Burden of Reformy Proof

Once again, leave it to Matt DiCarlo to cut through the rhetoric and clearly state the issue:
One final note: The truly important point about the “year and a half of learning” argument, just like the ubiquitous “three great teachers in a row can close the achievement gap” talking point, is what they mean for policy (especially since they’re usually used to make policy arguments). They are both stylized ways of saying the same thing, about which there is really very little disagreement – teachers are important. But, even if you take these points at face value, they do little to help answer the critical question that comes next, which is how the distribution of teacher quality can be improved. This is inarguably one of the most urgent issues facing education policy today, from which arguments about these talking points may just serve as a distraction. [emphasis mine]
In other words: yes, having good teachers is important. But that doesn't mean doing just anything will give you better teachers. You've got to do something that you've shown will actually work.

We keep hearing again and again from the reformyists that we are in an educational crisis, and that improving teacher quality is the best way to "save" our schools.

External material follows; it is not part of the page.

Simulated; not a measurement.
{"formula": "Si3N4", "crystal": "β-Si3N4", "space_group": "P6_3/m", "property": "how much a point defect lowers the lattice thermal conductivity", "of": {"defect": "a vacancy on N's site", "site": "2c (0.3333, 0.6667, 0.25)", "charge": 3, "unpaired_electrons": 0, "masses_amu": {"N": 14.0}, "1e20_per_cm3_as_percent_of_the_atoms": 0.1}, "method": {"programs": "VASP 6.6.1, with our own scripts for the relaxations and force constants", "steps": ["The defect was relaxed in r²SCAN from only 3 starting structures, and the lowest was kept, so a lower structure may have been missed. Its charge and spin were chosen to give a closed shell, and we haven't checked that this charge is the stable one at any Fermi level.", "The aim was to relax it in r²SCAN in supercells of 84 and 210 sites, and in HSE06 and PBEsol in 84, in a uniform background charge, and to take its force constants from moving the nearby atoms by ±0.02 Å, for its scattering of phonons. The runs have a cutoff of 420 eV and one k-point, away from Γ."], "sites_in_the_supercells": {"small": 84, "large": 210}}, "no_result": "Relaxed in r²SCAN, in the small supercell, its highest filled level lies only 0.02 eV below the lowest empty one of that spin. Its vibrations would then mix those levels, which force constants don't describe.", "structure": {"host": {"cell_in_Å": {"r²SCAN": {"a": 7.605, "c": 2.906}, "HSE06": {"a": 7.598, "c": 2.902}, "PBEsol": {"a": 7.626, "c": 2.911}}, "sites_in_r²SCAN": [["Si", "6h", 0.1754, 0.406, 0.25], ["N", "2c", 0.3333, 0.6667, 0.25], ["N", "6h", 0.3303, 0.299, 0.25]], "starting_structure": "a measured one from the Crystallography Open Database"}}, "notes": ["VASP prints its BRMIX warning once in a charged cell's first, rough run, since that starts from neutral atoms' density. That one is harmless."], "run_times": ["r²SCAN relaxation in VASP, 3 runs (83 atoms): 698 to 1,036 s each on 16 vCPUs (AMD EPYC, Intel Xeon)."]}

Pretty much their entire argument is based on this premise.

We'll leave aside the counterpoint that the high achievement of our most affluent students and the near perfect correlation between poverty and test scores strongly suggest that the issue is not teacher quality, but rather income inequity and economic instability. We'll also put aside the generally accepted precept that only about 10 to 15 percent of a student's educational outcome can be attributed to a teacher.

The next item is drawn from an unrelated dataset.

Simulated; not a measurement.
{"formula": "C8H10F3N3O3", "space_group": "P-1", "property": "band gap", "method": {"name": "HSE06, without phonons or spin–orbit coupling, but for the values that name the coupling", "program": "dft", "known_error": "In our tests on crystals of molecules or rare-gas atoms, HSE06's gap was 2 to 4.6 eV narrower than our G₀W₀'s and 3.8 narrower than one measured band gap, though 0.3 above one edge of absorption."}, "notes": ["Coordinates of k are in the reciprocal axes of the conventional cell."], "structure": {"cell": {"a": 4.751, "b": 10.64, "c": 10.865, "alpha": 107.39, "beta": 96.93, "gamma": 98.84}, "sites": [["C", "2i", -0.0074, 0.0801, 0.3252], ["C", "2i", 0.0854, 0.6908, 0.9213], ["C", "2i", 0.1221, 0.5416, 0.7149], ["C", "2i", 0.1438, 0.4006, 0.0724], ["C", "2i", 0.2041, 0.8237, 0.0222], ["C", "2i", 0.2204, 0.1906, 0.3058], ["C", "2i", 0.2285, 0.5212, 0.1792], ["C", "2i", 0.4511, 0.2687, 0.7155], ["H", "2i", 0.1126, 0.832, 0.1106], ["H", "2i", 0.1522, 0.9038, 0.9852], ["H", "2i", 0.1917, 0.4293, 0.5403], ["H", "2i", 0.256, 0.3827, -0.0101], ["H", "2i", 0.2505, 0.2199, 0.7342], ["H", "2i", 0.3923, 0.7294, 0.8079], ["H", "2i", 0.388, 0.7945, 0.2894], ["H", "2i", 0.4291, 0.588, 0.6095], ["H", "2i", 0.4394, 0.8403, 0.0463], ["H", "2i", 0.4153, 0.2918, 0.6247], ["O", "2i", 0.278, 0.3001, 0.3969], ["O", "2i", 0.3236, 0.1571, 0.2037], ["O", "2i", 0.4537, 0.6091, 0.1738], ["N", "2i", 0.0993, 0.5508, 0.2818], ["N", "2i", 0.2155, 0.6607, 0.8144], ["N", "2i", 0.2567, 0.5185, 0.6139], ["F", "2i", 0.1748, 0.87, 0.5896], ["F", "2i", 0.1281, 0.996, 0.371], ["F", "2i", 0.1828, 0.9952, 0.7883]], "relaxed_in": "r²SCAN+rVV10", "starting_structure": "a measured one from the Crystallography Open Database"}, "values": {"band_gap_eV": 4.46, "gap_type": "indirect, but nearly direct", "valence_top_at": "zone-boundary point k = (0.5, 0, 0)", "conduction_bottom_at": "zone-boundary point k = (0.5, 0, −0.5)", "least_direct_gap_eV": 4.47, "least_direct_gap_at": "zone-boundary point k = (0.5, 0, 0)", "band_gap_with_spin_orbit_eV": 4.46}, "ground_state": {"method": "r²SCAN+rVV10", "program": "dft", "energy_above_hull_meV_per_atom": 228, "band_gap_eV": 3.62, "magnetic_order": "none"}, "notes_on_the_results": {"notes": ["Spin–orbit coupling doesn't change the gap in r²SCAN on this structure, and so is taken not to change HSE06's.", "The remaining notes are on the crystal's structure and ground state.", "Its volume ends 6% smaller than in the measured structure from which it began. The calculation leaves out thermal and zero-point expansion."]}, "run_times": {"this_property": ["HSE06 single point with band energies (54 atoms, 16 k-points, bands at 4 k-points): 35 s on 32 vCPUs (Intel Xeon).", "r²SCAN single point, 2 runs (54 atoms): 5 s (20 k-points) and 11 s (84 k-points) on 16 vCPUs (AMD EPYC).", "r²SCAN single point with band energies, 2 runs (54 atoms, 20 k-points): 14 s (bands at 94 k-points) and 23 s (bands at 37 k-points) on 16 vCPUs.", "r²SCAN+SOC single point with band energies (54 atoms, 20 k-points, with a search for the band edges over many further k-points): 50 s on 16 vCPUs (Intel Xeon).", "Together these used 46 vCPU-minutes.", "Of these, the runs added for a study of the band edges with spin–orbit coupling (methods run: r²SCAN, r²SCAN+SOC) used 27 vCPU-minutes.", "A calculation may also rest on runs that weren't added for it."]}}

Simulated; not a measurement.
{"formula": "Zr5GaSn3", "space_group": "P6_3/mcm", "property": "vacancy", "of": {"defect": "Zr vacancy", "site": ["Zr", "4d", "1/3", "2/3", 0], "charge": 0}, "method": {"name": "r²SCAN supercell, relaxed in a fixed cell", "program": "dft", "known_error": "In 25 pure metals the vacancy's energy was 0.3 eV from the measured one on average and up to 1.1 eV off; no alloy or metallic compound was checked, and of magnetic compounds only two oxides, whose O vacancies were 0.3 and 0.9 eV too high."}, "notes": ["It is in a supercell of 54 atoms that repeats every 10.5 Å.", "In the compound the chemical potential of Zr is at most its element's, and wherever it is lower, the vacancy costs less by as much.", "An element's sites are numbered in the order in which the structure lists them.", "The values leave out spin–orbit coupling."], "values": {"formation_energy_with_its_atom_put_in_its_element_eV": 2.44, "the_same_with_no_atom_moved_eV": 2.55, "element_as": "ω-Zr (space group P6/mmm, lower in r²SCAN than its usual form)", "change_of_net_moment_muB": 0.0}, "structure": {"cell": {"a": 8.697, "c": 5.892}, "sites": [["Zr", "4d", "1/3", "2/3", 0], ["Zr", "6g", 0.2647, 0, 0.25], ["Ga", "2b", 0, 0, 0], ["Sn", "6g", 0.6111, 0, 0.25]], "relaxed_in": "r²SCAN", "starting_structure": "a measured one from the Crystallography Open Database"}, "ground_state": {"method": "r²SCAN", "program": "dft", "energy_above_hull_meV_per_atom": 0, "magnetic_order": "none"}, "notes_on_the_results": {"notes": ["Of the sites that DFT relaxed, the cheapest is Zr1.", "Relaxing moves the nearest atoms: 2 Zr by 0.11 Å inwards; 6 Sn by 0.02 Å inwards.", "A learned potential (PET-OMat) gave DFT its first guesses, and found no other low minimum by pushing the atoms around this vacancy. Also relaxed: Zr2, 0.36 eV higher (its largest move is Ga's 0.36 Å). That comparison is only on the relaxation's coarser k-points."]}, "run_times": {"this_property": ["The learned potential PET-OMat, relaxations of a supercell with a vacancy (53 atoms, 2 defect positions): 35 s on 16 vCPUs (AMD EPYC).", "r²SCAN relaxation in a fixed cell, 4 runs (3×3×3 k-mesh): from 54 s (54 atoms, 4 steps) to 2.1 min (53 atoms, 5 steps) on 16 vCPUs (Intel Xeon), summing to 5.9 min.", "r²SCAN single point, 10 runs: from 28 s (18 atoms, 384 k-points) to 4.4 min (53 atoms, 3×3×3 k-mesh, spin-polarised) on 16 vCPUs (Intel Xeon), summing to 24 min.", "r²SCAN single point (18 atoms, 81 k-points): 21 s on 4 vCPUs (Intel Xeon).", "Together these used 8.2 vCPU-hours.", "Its runs, timed or not, include those on the perfect crystal, but not any shared ones behind its element's energy."]}}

Let's instead, for the sake of argument, agree that we need to drastically improve the quality of teachers in America. The reformyists have an agenda for doing just that: merit pay, test-based teacher evaluation, ending seniority and tenure, and gutting collective bargaining.

But more than that: they want to implement all of these changes before presenting any proof that they might actually work.

I mostly scratched my head and copied everyone else's notes in Philosophy 101, but I do believe I have a handle on the concept of "burden of proof." Like the hypothetical chumps who point at Russell's teapot revolving around the Sun, those who advocate for the Merit Pay Fairy or charter schools or test-based teacher evaluations or vouchers or the end of seniority or getting rid of the masters bump or any number of other reformy policies have an affirmative obligation to make their case.

In other words: I don't have to prove the Merit Pay Fairy or the Tenured Boogeyman don't exist; the reformyists have to prove they do. And, I'm very sorry to say, not only have they not made their case - the vast majority of the evidence we have is stacked against them.

Take teacher evaluation based on tests; here's Valerie Strauss:
These experts have said over and over and over that the method by which test scores are factored into an evaluation of how effective a teacher is are dramatically unreliable and unfair. Some say it will destroy the teaching profession because it will identify effective teachers as ineffective and ineffective teachers as effective. Some bad teachers will be fired but some good ones will too. Others will leave in disgust.
That’s what happened, for example, in New York City when Carolyn Abbott, who teaches mathematics to seventh- and eighth-graders at the Anderson School, a citywide gifted-and-talented school on the Upper West Side of Manhattan, learned that her “value-added” score made her the worst eighth grade teacher in the entire city. The score of course didn’t reflect that her students already scored near 100 percent proficiency and were doing advanced math — but the formula didn’t care.
The value-added formulas actually compare how students are predicted to perform on the state ELA and math tests, based on their prior year’s performance, with their actual performance, as Teachers College Professor Aaron Pallas wrote here. Teachers whose students do better than predicted are said to have “added value”; those whose students do worse than predicted are “subtracting value.” By definition, he wrote, about half of all teachers will add value, and the other half will not.
No, Abbott’s case wasn’t an aberration. Lots of scores are wrong. Yet state after state insists on foisting this on teachers and even principals. [emphasis mine]
So we've tried value-added modeling (VAM) for teacher evaluation. It doesn't work. And we've tried merit pay. It doesn't work. Not only have the reformyists failed to carry the burden of proof; the evidence we do have is overwhelmingly against them.

And yet these people soldier on. Not only are they convinced that they are correct; they demand their agenda be implemented immediately. It's an incredible state of affairs.

Folks, I'll admit that I am taking a position on these things that is self-interested, both as a parent and as a teacher. I don't want to work in a school that worships at the false idol of the bubble test; I don't want to send my kids to that school either. I don't want to lose my tenure, and I would hate to see merit pay turn my workplace into a scene from Glengarry Glen Ross.

But if anyone could meet the burden of proof about any of this stuff, I'd be forced to admit they had a point. If someone could show, with reasonable certainty, that charter schools can help all children succeed, or that VAM isn't riddled with error, or that the Merit Pay Fairy is real... well, I'd have to agree that we should try out their ideas.

The problem is, they can't. Again, I don't have to disprove reformy theories; they have to prove them. And they haven't even come close.

Whaddyu mean, "I ain't real"?!

ADDING: Let me be very, very clear: no one has shown there are masses of bad teachers in our schools. I'm only buying into that premise to show how shallow the argument of the reformyists is.